Our forefathers found that each raga is a distinct musical entity by itself and has well-defined characteristics. They are solid musical facts. This was clearly evident when Dr. Pantula Rama handled a raga. In the ragas that she chose for this concert, there were not many compositions; yet she succeeded in giving them a form and vitality too. It requires immense skill, technical capacity, creative faculty of a high order and detailed knowledge of the lakshanas of ragas to effortlessly elucidate them. All the three alapanas had an unusual beginning. They had several dynamic phrases too. And yet, there was not a single repetition of an alpa or kvachit prayoga!

In ‘Theliyaleru Rama’ (Dhenuka) of Tyagaraja, the modulation in the kalpanaswaras was sweet. After the alapana in Garudadhwani, she commenced the kriti, ‘Thathvameruga Tharama’ (Rupakam) from the anupallavi. This composition also had fine kalpanaswaras.

In Kanthamani, she offered a delectable RTP. The alapana was expansive and thanam, short and sweet. The pallavi, ‘Neeye Gathi Sri Kantha Mani’ was in Khanda jati Triputai. She rendered it in three speeds and Tisram. Pallavi had a short ragamalika with Nalinakanti and Rasali added on.

The highlight of the concert was Tyagaraja’s immortal Sahana composition, ‘Giripai,’ an MDR favourite. After a leisurely alapana, Pantula Rama prefixed a Mukundamala sloka. The Pallavi had 18 sangatis, each bringing out the devotional mood of the kriti. The swaras were at the charanam, ‘Pulakangithudai.’ Perhaps to sustain the pensive atmosphere, she chose to render all kalpanaswaras in the first kala.

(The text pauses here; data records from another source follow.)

Calculated properties

transition-state theory on rev-vdW-DF2//r2SCAN+rVV10 gives the reaction O-H* + InCp → O-In* + CpH (InCp = (cyclopentadienyl)indium) at a full inhibitor layer of (dimethylamino)trimethylsilane (bound by SiMe3(NMe2) + H* → SiC3H9* + C2H7N; 2.8 per nm²), less one molecule per cell, on amorphous SiO2 with 4.1 OH per nm² (1.45 nm² cell, gas at 10 Pa) (remark: not checked against measurements; one patch of a glass that a learned potential made; the slab has a lower form; with estimated vibrations) a log10 of net reaction events per site per second at 150 °C, disregarding competing reactions of -2.5, a log10 of net reaction events per site per second at 250 °C, disregarding competing reactions of -1.9 and a log10 of net reaction events per site per second at 350 °C, disregarding competing reactions of -1.5.
transition-state theory on rev-vdW-DF2//r2SCAN+rVV10 gives the reaction GaMe3 → GaMe2* + Me* (GaMe3 = trimethylgallium) at a full inhibitor layer of butanethiol (bound by BuSH → C4H9S* + ½ H2; 5.9 per nm²), less one molecule per cell, on clean (110) facet of Mo (supercell area 1.54 nm², p_gas = 10 Pa) (remark: not checked against measurements; from a constrained structure, not a true saddle; the product can fall back, so it assumes a further step that takes 1 s; the top may be a constrained point on the way into the layer; with estimated vibrations) a log10 of net reaction events per site per second at 150 °C, disregarding competing reactions of -7.0, a log10 of net reaction events per site per second at 250 °C, disregarding competing reactions of -8.3 and a log10 of net reaction events per site per second at 350 °C, disregarding competing reactions of -9.3.
transition-state theory on rev-vdW-DF2//r2SCAN+rVV10 predicts that the reaction Mo(MeCp)(CO)2(NO) → Mo(MeCp)(CO)(NO)* + CO (Mo(MeCp)(CO)2(NO) = dicarbonyl(methylcyclopentadienyl)(nitrosyl)molybdenum) at a full inhibitor layer of acetic acid (bound by AcOH + NH2* → C2H3O2* + NH3; 4.3 per nm²) on amorphous Si₃N₄ surface with 4.3 NH₂ nm⁻² and 4.3 NH nm⁻² (supercell area 1.16 nm², p_gas = 10 Pa) (remark: not checked against measurements; an unconfirmed saddle; its edge-sharing tetrahedra may be unusually reactive; one patch of a glass that a learned potential made; the slab has a lower form; with estimated vibrations) has a log10 of net reaction events per site per second at 150 °C, disregarding competing reactions of -26.4, a log10 of net reaction events per site per second at 250 °C, disregarding competing reactions of -21.7 and a log10 of net reaction events per site per second at 350 °C, disregarding competing reactions of -18.5.
transition-state theory on rev-vdW-DF2//r2SCAN+rVV10 gives the reaction O-H* + Ru(C6H6)(chd) → O-Ru(C6H6)(chd·H)* (Ru(C6H6)(chd) = (benzene)(1,3-cyclohexadiene)ruthenium) on a-TiO₂ with a surface OH coverage of 4.1 per nm² (supercell area 1.46 nm², p_gas = 10 Pa) (remark: this method missed its lab check on sticking probabilities; a lower path may exist; one patch of a glass that a learned potential made; the product can fall back, so it assumes a further step that takes 1 s) a log10 of net reaction events per site per second at 150 °C, disregarding competing reactions of -2.1, a log10 of net reaction events per site per second at 250 °C, disregarding competing reactions of -4.7, a log10 of net reaction events per site per second at 350 °C, disregarding competing reactions of -6.4 and a log10 of net reaction events per site per second at 450 °C, disregarding competing reactions of -7.7.
transition-state theory on rev-vdW-DF2//r2SCAN+rVV10 predicts that the reaction HfCl4 → HfCl3* + Cl* at a full inhibitor layer of acetic acid (bound by AcOH → C2H3O2* + ½ H2; 6.7 per nm²) on clean (111) facet of Cu (supercell area 1.48 nm², p_gas = 10 Pa) (remark: not checked against measurements; from a constrained structure, not a true saddle; the inhibitors move aside, over an unknown barrier; the top may be a constrained point on the way into the layer; with estimated vibrations) has a log10 of net reaction events per site per second at 150 °C, disregarding competing reactions of 4.0, a log10 of net reaction events per site per second at 250 °C, disregarding competing reactions of 2.9 and a log10 of net reaction events per site per second at 350 °C, disregarding competing reactions of 0.6.
transition-state theory on optB88-vdW//r2SCAN+rVV10 predicts that the reaction [C5H13O2Si]* + Ru(tmm)(CO)3 → [C5H13O2Si]Ru(tmm)(CO)2* + CO (Ru(tmm)(CO)3 = tricarbonyl(trimethylenemethane)ruthenium) at a full inhibitor layer of trimethoxy(propyl)silane (bound by Si(nPr)(OMe)3 + H* → SiC5H13O2* + CH4O; 2.5 per nm²) on a-HfO₂ with a surface OH coverage of 6.7 per nm² (supercell area 1.19 nm², p_gas = 10 Pa) (remark: not checked against measurements; one patch of a glass that a learned potential made; with estimated vibrations) has a log10 of net reaction events per site per second at 150 °C, disregarding competing reactions of -13.9, a log10 of net reaction events per site per second at 250 °C, disregarding competing reactions of -11.3 and a log10 of net reaction events per site per second at 350 °C, disregarding competing reactions of -9.6.
transition-state theory on optB88-vdW//r2SCAN+rVV10 gives the reaction O-H* + SiH3Cl → O-SiH3* + HCl on a-Al₂O₃ with a surface OH coverage of 7.2 per nm² (supercell area 1.11 nm², p_gas = 10 Pa) (remark: r2SCAN+rVV10 missed its lab check on sticking probabilities; a higher saddle may lie on the way; includes a surface proton's move; one patch of a glass that a learned potential made; other bonds change too; the saddle may be that of another motion; the slab has a lower form) a log10 of net reaction events per site per second at 150 °C, disregarding competing reactions of 2.0, a log10 of net reaction events per site per second at 250 °C, disregarding competing reactions of 1.5, a log10 of net reaction events per site per second at 350 °C, disregarding competing reactions of 1.3 and a log10 of net reaction events per site per second at 450 °C, disregarding competing reactions of 1.1.
transition-state theory on r2SCAN+rVV10 predicts that the reaction Ti(NMe2)4 → Ti(NMe2)3* + NMe2* (Ti(NMe2)4 = tetrakis(dimethylamido)titanium) at a full inhibitor layer of aniline (bound by aniline → C6H6N* + ½ H2; 1.9 per nm²) on clean (0001) facet of Ru (supercell area 1.57 nm², p_gas = 10 Pa) (remark: not checked against measurements; from a constrained structure, not a true saddle; the product can fall back, so it assumes a further step that takes 1 s; with estimated vibrations) has a log10 of net reaction events per site per second at 150 °C, disregarding competing reactions of -11.1, a log10 of net reaction events per site per second at 250 °C, disregarding competing reactions of -12.9 and a log10 of net reaction events per site per second at 350 °C, disregarding competing reactions of -14.0.
transition-state theory on optB88-vdW//r2SCAN+rVV10 predicts that the reaction [C2H3O2]* + Mo(NtBu)2(NMe2)2 → NMe2* + [C2H3O2]Mo(NtBu)2(NMe2)* (Mo(NtBu)2(NMe2)2 = bis(tert-butylimido)bis(dimethylamido)molybdenum) at a full inhibitor layer of acetic acid (bound by AcOH → C2H3O2* + ½ H2; 7.4 per nm²) on bare W(110) (1.48 nm² cell, gas at 10 Pa) (remark: not checked against measurements; from a constrained structure, not a true saddle; the final products' energy is unknown; with estimated vibrations) has a log10 of net reaction events per site per second at 150 °C, disregarding competing reactions of -80.4, a log10 of net reaction events per site per second at 250 °C, disregarding competing reactions of -66.3 and a log10 of net reaction events per site per second at 350 °C, disregarding competing reactions of -56.7.
transition-state theory on r2SCAN+rVV10 gives the reaction InMe3 → C3H8In* + H* (by C-H scission, with the H going to the surface's N; InMe3 = trimethylindium) on clean TiN (100) facet (supercell area 1.16 nm², p_gas = 10 Pa) (remark: this method missed its lab check on sticking probabilities; the product can fall back, so it assumes a further step that takes 1 s; with estimated vibrations) a log10 of net reaction events per site per second at 150 °C, disregarding competing reactions of -14.8, a log10 of net reaction events per site per second at 250 °C, disregarding competing reactions of -12.6, a log10 of net reaction events per site per second at 350 °C, disregarding competing reactions of -12.8 and a log10 of net reaction events per site per second at 450 °C, disregarding competing reactions of -13.0.
transition-state theory on optB88-vdW//r2SCAN+rVV10 gives the reaction MoO2Cl2 → MoO2Cl* + Cl* at a full inhibitor layer of bis(dimethylamino)dimethylsilane (bound by SiMe2(NMe2)2 → SiC6H17N2* + ½ H2; 1.2 per nm²) on clean (111) facet of Pt (supercell area 1.67 nm², p_gas = 10 Pa) (remark: not checked against measurements; from a constrained structure, not a true saddle; the product can fall back, so it assumes a further step that takes 1 s; with estimated vibrations) a log10 of net reaction events per site per second at 250 °C, disregarding competing reactions of 4.2, a log10 of net reaction events per site per second at 400 °C, disregarding competing reactions of 2.0 and a log10 of net reaction events per site per second at 550 °C, disregarding competing reactions of -0.7.
transition-state theory on r2SCAN+rVV10 predicts that the reaction SiH3Cl → SiH3* + Cl* on bare Si0.5Ge0.5(100), with buckled dimers (p(2×2)) (1.22 nm² cell, gas at 10 Pa) (remark: this method missed its lab check on sticking probabilities; a by-product's leaving isn't counted; a lower path may exist; no saddle was found; one random arrangement of the alloy; the product can fall back, so it assumes a further step that takes 1 s) has a log10 of net reaction events per site per second at 150 °C, disregarding competing reactions of 4.5, a log10 of net reaction events per site per second at 250 °C, disregarding competing reactions of 4.1, a log10 of net reaction events per site per second at 350 °C, disregarding competing reactions of 2.0 and a log10 of net reaction events per site per second at 450 °C, disregarding competing reactions of 0.2.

She commenced her vibrant concert with the Vasantha Varnam. Her’s is a briga-laden saareeram and that gives an extra sweetness to her renderings. After a brief sketch of Kalyani, she offered Dikshitar’s ‘Ganapathe Mahapathe’ in Rupakam. The kalpanaswaras were at ‘Himadri Suta Moda,’ the madhyamakala sahitya. ‘Govardhana Giridhari,’ the tarangam in Darbari Kanada was sweet.

M.S.N. Murthy’s violin has an extra-ordinary resonance. His delineation of the four ragas was of high quality. In his Sahana alapana, an Ubhaya Vakra raga, created a distinct mood. Similarly in the kalpanaswaras in Kanthamani, he offered several rare phrases effortlessly.

J. Vaidyanathan, the wizard of rhythm, lent excellent support to the concert enriching it all the while. Besides total mastery in laya, he has an uncanny anticipation, an asset to any mridangam artist. His concluding korvai in the thani after RTP received spontaneous applause. On the ganjira, K.V. Gopalakrishnan is an expert artist and an asset to any recital. He knows when to remain subdued and when to open up.